The 8-Hour movement took hold in San Francisco after Alexander M. Kenaday, newly elected president of the Trades' Union in 1865, appealed for the 8-hour day in his inaugural speech. (He had earlier founded The Journal of Trades and Workingmen, but it folded after five issues.)
Alexander Kenaday, president of the Trades' Union in 1865, called for an 8 hour day.
Eight-Hour Leagues sprang up among every kind of unionized worker over the next two years. The most common practice was for a union to meet and adopt resolutions fixing a certain date after which its members would work but eight hours a day. By June 2, 1867, the Morning Call wrote: “the eight-hour system is more in vogue in this city than in any other part of the world, although there are no laws to enforce it.”
The next day, on June 3, a march of over 2,000 workingmen swamped Market Street. They marched in order based on the dates upon which their union had adopted the eight-hour day. The ship and steamboat joiners led, followed by plasterers, bricklayers, hodcarriers, stonecutters, lathers, riggers, gas fitters, house carpenters and painters. The parade ended at Union Square where several speeches were made, including anti-Chinese diatribes, sentiments which became more powerful during the next decade.
In the summer and fall of 1867, the employers along the waterfront made a determined effort to abolish the eight-hour day. On July 8, the Pacific Mail Steamship Company discharged all its employees who had been working an eight hour day. That same day a number of owners formed the Ten-Hour Association, which in turn created the “Ten-Hour League Society” for the purpose of uniting all mechanics “willing to work at the old rates, neither unjust to the laborers nor ruinous to the capital and enterprise of the city and state, together with all Master Builders and Master Workmen and Capitalists injured by the Eight-Hour rule.” But their effort soon failed.

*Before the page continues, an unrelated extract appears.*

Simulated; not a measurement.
{"formula": "Hg3TeS2", "space_group": "Cc", "property": "Seebeck coefficient against doping and temperature", "of": {"carriers": "electrons"}, "method": {"name": "Boltzmann equation at a constant relaxation time, on r²SCAN's bands with spin–orbit coupling and without rVV10", "program": "The DFT code and BoltzTraP2 26.3.1", "known_error": "In our tests on six undoped semimetals at 300 K, it had the wrong sign in four, and missed the measured coefficients by 9 to 177 μV/K. In later tests with the DFT code on ScAs and WSi₂, whose bands overlap by over 1 eV, it had the right signs, and missed their small coefficients by up to 7 μV/K. In our tests on 18 doped crystals with gaps under 1 eV in r²SCAN, it missed 76 measured coefficients by 24 μV/K in the median, and nine in ten by under 100."}, "notes": ["BoltzTraP2 interpolated the bands from 309 k-points that symmetry leaves distinct, and misses further points near the edges by about 1 meV.", "The undoped values hang on the gap, and the coefficient above all on the assumption that electrons and holes have the same relaxation time.", "Each mass is that of one parabolic band with as many electrons and the same conductivity or Seebeck coefficient. Those are of the electrons alone, and count the undoped crystal's own among them.", "The values without an axis are for grains of all orientations side by side. In so low a symmetry the axes are the conductivity's principal ones, which are found anew at each doping and temperature.", "While one sign of carrier conducts, the coefficient depends on how the relaxation time changes with energy, and not on its length. The second set of values has scattering in proportion to the density of states, which in doped crystals missed measurements by more, nearly always falling short, and sometimes had the wrong sign.", "Doping only moves the Fermi level in the static crystal's bands, which is crude at 10²¹ per cm³. Phonon drag and polarons are left out, and whether the crystal can be so doped or so heated isn't calculated."], "caution": "Some of these results are doubtful; see the notes after them.", "structure": {"cell": {"a": 7.459, "b": 12.968, "c": 7.46, "beta": 109.43}, "sites": [["Hg", "4a", 0, 0.0798, 0], ["Hg", "4a", 0.0254, 0.2373, 0.5075], ["Hg", "4a", 0.0299, 0.3971, 0.0336], ["Te", "4a", 0.3967, 0.0842, 0.1377], ["S", "4a", 0.3907, 0.2595, 0.6401], ["S", "4a", 0.392, 0.4174, 0.1359]], "relaxed_in": "r²SCAN+rVV10", "starting_structure": "a calculated one from the Alexandria database"}, "values": {"net_doping_per_cm3": [1e+18, 1e+19, 1e+20, 1e+21], "seebeck_coefficient_microvolt_per_K": {"300 K": [-80, -59, null, null], "600 K": [-63, -82, null, null], "900 K": [-55, -72, -63, null]}, "seebeck_coefficient_with_scattering_by_density_of_states_microvolt_per_K": {"300 K": [-96, -24, null, null], "600 K": [-73, -48, null, null], "900 K": [-61, -50, -2, null]}, "seebeck_coefficient_by_axis_microvolt_per_K": {"best conducting": {"300 K": [-58, -54, null, null], "600 K": [-41, -71, null, null], "900 K": [-34, -55, -61, null]}, "second": {"300 K": [-96, -60, null, null], "600 K": [-74, -86, null, null], "900 K": [-62, -76, -62, null]}, "third": {"300 K": [-98, -63, null, null], "600 K": [-80, -92, null, null], "900 K": [-73, -86, -65, null]}}, "conductivity_over_relaxation_time_1e18_per_ohm_m_s": {"300 K": [0.8, 2.4, null, null], "600 K": [2.1, 2.8, null, null], "900 K": [3.7, 4.1, 12, null]}, "conductivity_over_relaxation_time_by_axis_1e18_per_ohm_m_s": {"best conducting": {"300 K": [1.0, 2.7, null, null], "600 K": [2.4, 3.1, null, null], "900 K": [4.1, 4.5, 12, null]}, "second": {"300 K": [0.77, 2.4, null, null], "600 K": [2.0, 2.8, null, null], "900 K": [3.6, 4.1, 12, null]}, "third": {"300 K": [0.63, 2.1, null, null], "600 K": [1.8, 2.5, null, null], "900 K": [3.3, 3.7, 12, null]}}, "undoped_seebeck_coefficient_microvolt_per_K": {"300 K": -68, "600 K": -58, "900 K": -53}, "undoped_seebeck_coefficient_with_scattering_by_density_of_states_microvolt_per_K": {"300 K": -107, "600 K": -76, "900 K": -62}, "undoped_seebeck_coefficient_by_axis_microvolt_per_K": {"best conducting": {"300 K": -41, "600 K": -35, "900 K": -31}, "second": {"300 K": -90, "600 K": -70, "900 K": -60}, "third": {"300 K": -87, "600 K": -77, "900 K": -71}}, "undoped_conductivity_over_relaxation_time_1e18_per_ohm_m_s": {"300 K": 0.72, "600 K": 2.0, "900 K": 3.6}, "undoped_conductivity_over_relaxation_time_by_axis_1e18_per_ohm_m_s": {"best conducting": {"300 K": 0.94, "600 K": 2.4, "900 K": 4.1}, "second": {"300 K": 0.68, "600 K": 2.0, "900 K": 3.6}, "third": {"300 K": 0.55, "600 K": 1.7, "900 K": 3.2}}, "undoped_carriers_of_each_sign_per_cm3": {"300 K": 2.2e+18, "600 K": 7.5e+18, "900 K": 1.6e+19}, "fermi_level_above_the_conduction_band_bottom_eV": {"300 K": [0.05, 0.15, null, null], "600 K": [0.1, 0.15, null, null], "900 K": [0.16, 0.19, 0.49, null]}, "conductivity_mass_in_electron_masses": {"300 K": [0.1, 0.12, null, null], "600 K": [0.12, 0.13, null, null], "900 K": [0.15, 0.16, 0.23, null]}, "seebeck_mass_in_electron_masses": {"300 K": [0.097, 0.093, null, null], "600 K": [0.099, 0.1, null, null], "900 K": [0.11, 0.11, 0.15, null]}, "highest_power_factor_over_relaxation_time_1e10_W_per_m_K2_s": {"300 K": 0.93, "600 K": 2.4, "900 K": 4.8}, "doping_at_that_power_factor_per_cm3": {"300 K": 5e+18, "600 K": 3e+19, "900 K": 9e+19}, "seebeck_coefficient_at_that_power_factor_microvolt_per_K": {"300 K": -80, "600 K": -69, "900 K": -66}, "gap_of_these_bands_eV": 0.01}, "ground_state": {"method": "r²SCAN+rVV10", "program": "dft", "energy_above_hull_meV_per_atom": 43, "magnetic_order": "none"}, "notes_on_the_results": {"notes": ["The undoped crystal's own electrons and holes change the coefficient by 10 μV/K or more up to 10¹⁸ per cm³ at 300 K, up to 10¹⁹ at 600 K and up to 10¹⁹ at 900 K, and the second set's often at heavier doping and lower temperature too. Those values hang on the gap, and on giving electrons and holes the same relaxation time. r²SCAN usually makes a gap too narrow.", "The bands have next to no gap or overlap, against a gap or overlap of under 0.05 eV without spin–orbit coupling. A narrow gap or an overlap can change much with the method, and these results with it.", "Within 0.3 eV of their bottom, the conduction bands have minima at Γ (one valley).", "If the real crystal has a gap, even HSE06 may leave it too narrow or closed, since the structure was relaxed without one, which can move the bonds that set it.", "A null Seebeck coefficient at one doping is where the Fermi level would lie over 0.5 eV beyond the gap, which wasn't calculated.", "The highest power factor is sought among the dopings of 10¹⁷ to 10²¹ per cm³ that give the coefficient the carriers' own sign, and leave the Fermi level within 0.5 eV of the gap. At 300, 600 and 900 K its coefficient is under 100 μV/K in size, so the carriers' own conduction of heat would leave a poor thermoelectric.", "The remaining notes are on the crystal's structure and ground state.", "The ground state's bands, in r²SCAN+rVV10, touch or overlap only slightly, and that functional can close a real gap."]}, "run_times": {"this_property": ["r²SCAN single point, 2 runs (12 atoms): 14 s (3×3×3 k-mesh) and 5.9 min (288 k-points) on 4 vCPUs.", "r²SCAN single point with band energies (12 atoms, 135 k-points, bands at 211 k-points): 4 s on one H100 GPU.", "r²SCAN single point with band energies, 2 runs (12 atoms, 135 k-points): 24 s (bands at 16 k-points) and 31 s (bands at 15 k-points) on 4 vCPUs (AMD EPYC 9R45).", "r²SCAN+SOC single point with band energies, 4 runs (12 atoms, 180 k-points): from 68 s (bands at 39 k-points) to 2.3 min (bands at 138 k-points) on 16 vCPUs (AMD EPYC), summing to 6.7 min.", "BoltzTraP2, band interpolation and Boltzmann transport (12 atoms, 12 bands, 309 irreducible k-points): 18 s on 4 vCPUs (AMD EPYC).", "BoltzTraP2, band interpolation and search for valleys (12 atoms, 12 bands, 309 irreducible k-points): 12 s on 4 vCPUs (AMD EPYC).", "Together these used 2.3 vCPU-hours and 4 s of an H100."]}}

On December 3, 1867, the San Francisco Board of Supervisors passed an 8-hour ordinance covering all employed by the city. By February 1868 there were at least twenty-five 8-Hour Leagues in San Francisco, and on February 22, 1868, a march of thousands in San Francisco celebrated the passage of a state-wide 8-hour law. Again they marched in order by when they began working 8-hour days: ship caulkers (Dec. 1865), shipwrights (Dec 1865), ship joiners (Jan 1866), ship painters (March 1866), plasterers (Aug 1866), bricklayers (Feb 1867), Laborer's Protective Benevolent Association (Feb 1867), stone masons (Mar 1867), stonecutters and marble polishers (May 1867), lathers (May 1867), riggers (June 1867), metal roofers (June 1867), house painters (June 1867), plumbers and gas fitters (July 1867), and the machinists, ironworkers, brass finishers, and their apprentices, not then working eight hours.

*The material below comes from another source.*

"bonded_neighbours_Å": {"Si85": "F149 1.60, F152 1.60, F150 1.66, O154 1.79, N94 1.88, H155 1.90", "N94": "H155 1.26, Si91 1.79, Si88 1.79, Si85 1.88", "O154": "H156 0.97, Si85 1.79", "H155": "N94 1.26, Si85 1.90"}, "bader_charges_e": {"Si85": 3.25, "N94": -2.15, "O154": -1.36, "H155": 0.53}, "gap_eV": {"r²SCAN+rVV10": 4.61, "HSE06-D3(BJ)": 5.01}, "dipole_e_Å": -1.12}, {"state": "intermediate 1", "is": "a minimum", "energy_eV": 0.54, "lengths_Å": {"Si85–O154": 1.68, "N94–H155": 1.04, "O154–H155": 1.94, "Si85–N94": 1.97}}, {"state": "saddle 2", "is": "a saddle", "energy_eV": 0.58, "lengths_Å": {"Si85–O154": 1.65, "N94–H155": 1.04, "O154–H155": 1.99, "Si85–N94": 2.24}, "angles_deg": {"H155–O154–Si85": 77, "N94–Si85–O154": 81, "O154–H155–N94": 112, "Si85–N94–H155": 80}, "imaginary_wavenumber_per_cm": 108, "stiff_vibrations_per_cm": [3220, 3695], "bonded_neighbours_Å": {"Si85": "F152 1.59, F149 1.61, F150 1.66, O154 1.65, N94 2.24", "N94": "H155 1.04, Si88 1.80, Si91 1.80, Si85 2.24", "O154": "H156 0.97, Si85 1.65", "H155": "N94 1.04"}, "bader_charges_e": {"Si85": 3.22, "N94": -1.97, "O154": -1.46, "H155": 0.47}, "gap_eV": {"r²SCAN+rVV10": 4.64, "HSE06-D3(BJ)": 5.01}, "dipole_e_Å": -1.31}, {"state": "the path's end", "is": "a minimum", "energy_eV": -1.15, "lengths_Å": {"Si85–O154": 1.58, "N94–H155": 1.01, "O154–H155": 3.15, "Si85–N94": 3.97}, "stiff_vibrations_per_cm": [3223, 3556], "bonded_neighbours_Å": {"Si85": "F152 1.57, F149 1.57, F150 1.59, O154 1.58", "N94": "H155 1.01, Si91 1.70, Si88 1.71", "O154": "H156 0.99, Si85 1.58", "H155": "N94 1.01"}, "bader_charges_e": {"Si85": 3.27, "N94": -2.02, "O154": -1.52, "H155": 0.48}, "gap_eV": {"r²SCAN+rVV10": 4.65, "HSE06-D3(BJ)": 5.02}, "dipole_e_Å": -1.09}, {"state": "the surface after the step", "is": "a minimum", "lengths_Å": {"N94–H155": 1.01}, "stiff_vibrations_per_cm": [3558], "bonded_neighbours_Å": {"N94": "H155 1.01, Si91 1.70, Si88 1.70", "H155": "N94 1.01"}, "bader_charges_e": {"N94": -2.0, "H155": 0.46}, "gap_eV": {"r²SCAN+rVV10": 4.64, "HSE06-D3(BJ)": 5.05}, "band_edges_from_the_vacuum_eV": {"r²SCAN+rVV10": {"highest_filled": -6.17, "lowest_empty": -1.53}, "HSE06-D3(BJ)": {"highest_filled": -6.8, "lowest_empty": -1.75}}, "dipole_e_Å": -0.85}, {"state": "the leaving gas", "is": "a molecule of SiHOF₃", "lengths_Å": {"Si85–O154": 1.6}, "stiff_vibrations_per_cm": [3871], "bonded_neighbours_Å": {"Si85": "F149 1.56, F152 1.57, F150 1.57, O154 1.60", "O154": "H156 0.96, Si85 1.60"}, "bader_charges_e": {"Si85": 3.28, "O154": -1.44}, "homo_lumo_gap_eV": {"r²SCAN+rVV10": 8.53, "HSE06-D3(BJ)": 9.32}}]}, "structures": {"about": "Positions in Å of the reacting groups and the atoms that hold them, with the vacuum along +z. The minima and saddles are r²SCAN+rVV10's.", "the path's start": "Si85 2.08 2.99 15.00; Si88 3.95 4.05 13.06; Si91 1.17 5.15 13.06; N94 2.27 3.91 13.53; F149 0.67 2.82 15.71; F150 2.11 1.46 14.38; F152 3.44 2.74 15.81; O154 2.12 4.70 16.09; H155 2.95 5.15 15.86; H156 1.37 5.24 15.75", "saddle 1": "Si85 2.08 2.89 15.20; Si88 4.02 4.05 13.10; Si91 1.13 5.17 13.07; N94 2.35 4.05 13.74; F149 0.65 2.53 15.82; F150 2.10 1.51 14.28; F152 3.46 2.47 15.89; O154 2.14 4.47 16.05; H155 2.43 4.71 14.80; H156 1.25 4.83 16.16", "saddle 2": "Si85 1.91 2.64 15.43; Si88 4.01 4.03 13.09; Si91 1.12 5.18 13.08; N94 2.35 4.05 13.75; F149 0.56 1.86 15.86; F150 2.20 1.52 14.25; F152 3.26 2.30 16.19; O154 1.61 4.06 16.21; H155 2.55 4.66 14.56; H156 0.81 4.53 15.94", "the path's end": "Si85 0.60 2.07 16.42; Si88 3.94 4.04 13.07; Si91 1.15 5.19 13.04; N94 2.26 3.94 13.35; F149 -0.30 0.84 16.79; F150 1.59 1.58 15.28; F152 1.51 2.40 17.66; O154 -0.34 3.25 15.95; H155 1.86 3.09 13.70; H156 -0.07 4.05 15.43"}, "notes_on_the_results": {"doubts": ["The crystal's own narrow channels run straight through the slab, to its held back. Its lowest empty level lies at its back."]}, "run_times": ["search for the lowest product with the learned potential PET-MAD and D3(BJ), 4 runs (151 to 156 atoms): 343 to 839 s each on 16 vCPUs (AMD EPYC, Intel Xeon).", "relaxations with the learned potential PET-MAD and D3(BJ) (153 atoms): 761 s on 8 vCPUs (AMD EPYC).", "search for the step's paths with the learned potential PET-MAD and D3(BJ) (156 atoms): 5,965 s on 16 vCPUs (AMD EPYC).", "starts for a second search with the learned potential PET-MAD and D3(BJ) (156 atoms): 754 s on 8 vCPUs (AMD EPYC).", "searches for saddles and their ends with a learned potential, and not DFT (156 atoms): 69 s on one shared H100.", "single points on a second search's paths with the learned potential PET-MAD and D3(BJ) (156 atoms): 168 s on 4 vCPUs (Intel Xeon).", "first guesses at the step's saddles with the learned potential PET-MAD and D3(BJ) (156 atoms): 697 s on 16 vCPUs (AMD EPYC).", "relaxations with a learned potential, and not DFT (150 atoms): 14 s on one shared H100.", "checks of the proposed structures with the learned potential PET-MAD and D3(BJ) (156 atoms): 66 s on 8 vCPUs (AMD EPYC).", "single points of a molecule or a capped cluster in HSE06-D3(BJ), ωB97M-V, r²SCAN+rVV10, in a triple-zeta basis, in PySCF, 8 runs (3 to 16 atoms): 12 to 113 s each on 8 vCPUs (AMD EPYC, Intel Xeon).", "CCSD(T) of a molecule or a capped cluster in a triple-zeta basis, with MP2 in a quadruple-zeta one, in PySCF, 5 runs (13 to 16 atoms): 139 to 463 s each on 16 vCPUs (AMD EPYC, Intel Xeon).", "CCSD(T) of a molecule or a capped cluster in a triple-zeta basis, with MP2 in a quadruple-zeta one, in PySCF, 3 runs (3 to 10 atoms): 6 to 34 s each on 8 vCPUs (AMD EPYC, Intel Xeon)."]}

In 1868 and 1870, San Francisco employers brought in workers from the east to break the 8-hour day in San Francisco. Advertisements by the California Labor and Employment Exchange, a bureau supported by employers to find cheap labor, attracted many immigrants to California. The conclusion of the Civil War and the industrial depression in the east sent many packing westward. When the transcontinental railroad opened up in 1869, the workers who built it were unemployed too. With this influx of desperate, unemployed people, the 8 hour day soon gave way to harsher conditions once more. By 1872 few workers held to the 8-hour day, although bricklayers and plasterers held out until the late 1870s.